Unlike traditional streaming processors such as Flink or ksqlDB, Timeplus allows you to store data natively in the platform, enabling multiple scenarios:

  1. Ingest raw data into Timeplus for reliable processing or reprocessing.
  2. Store intermediate results generated by Materialized Views or Tasks, and perform cascading queries on these results.
  3. Store final processed results that are ready to be served directly to applications.

This means Timeplus can function as a standalone, self-contained platform to manage the entire data lifecycle — from ingest to process to serve.

Alternatively, it can integrate seamlessly with your existing infrastructure (e.g., upstream Kafka, Pulsar, PostgreSQL; downstream ClickHouse, S3, etc.).

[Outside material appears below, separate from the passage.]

First-principles data

Calculations on a stack of MoSe2, WSe2 and WSe2 (bottom to top) in AbA BcB CaC stacking (sites lettered from the bottom, anions in capitals, strained to a common lattice) with HSE06 on r²SCAN+rVV10 geometries (remark: not checked against measurements) yield a wavefunction weight on layer 2 from the bottom at the conduction band edge Ec of 0.00 % and a wavefunction weight on layer 3 from the bottom at the conduction band edge Ec of 0.00 %.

This flexibility gives you full control to optimize for performance, cost-efficiency, and latency based on your use case.

Storage Engines

There is no single storage engine that performs best across all scenarios. To address this, Timeplus provides several built-in storage engines, each optimized for different use cases. The architecture is extensible, making it possible to add new engines as needed.

At a high level, Timeplus supports three categories of storage engines:

  1. Columnar Store

  2. Row Store

    • Implementation: Mutable Stream.
    • Optimized for high concurrent mutable, row-oriented workloads.
  3. Dictionary

    • A special key/value storage engine.
    • Acts as a cached lookup table, highly effective when combined with joins or remote lookups.

Each engine involves trade-offs in terms of latency, throughput, mutability, and query patterns. You can refer to their dedicated documentation for deeper details.

Data Serving

Once data is persisted in Timeplus, it can be served in two modes:

  • Streaming queries for real-time, continuous insights.
  • Historical queries for ad-hoc or backfill analysis.

Applications can access the data via multiple interfaces:

  • SDKs / Drivers (language-specific)
  • WebSocket API
  • Timeplus Native Client
  • Timeplus Web Console

Data delivery is flexible: it can be pushed to clients (pub/sub style) or pulled on demand by applications. The choice depends on your integration and latency requirements.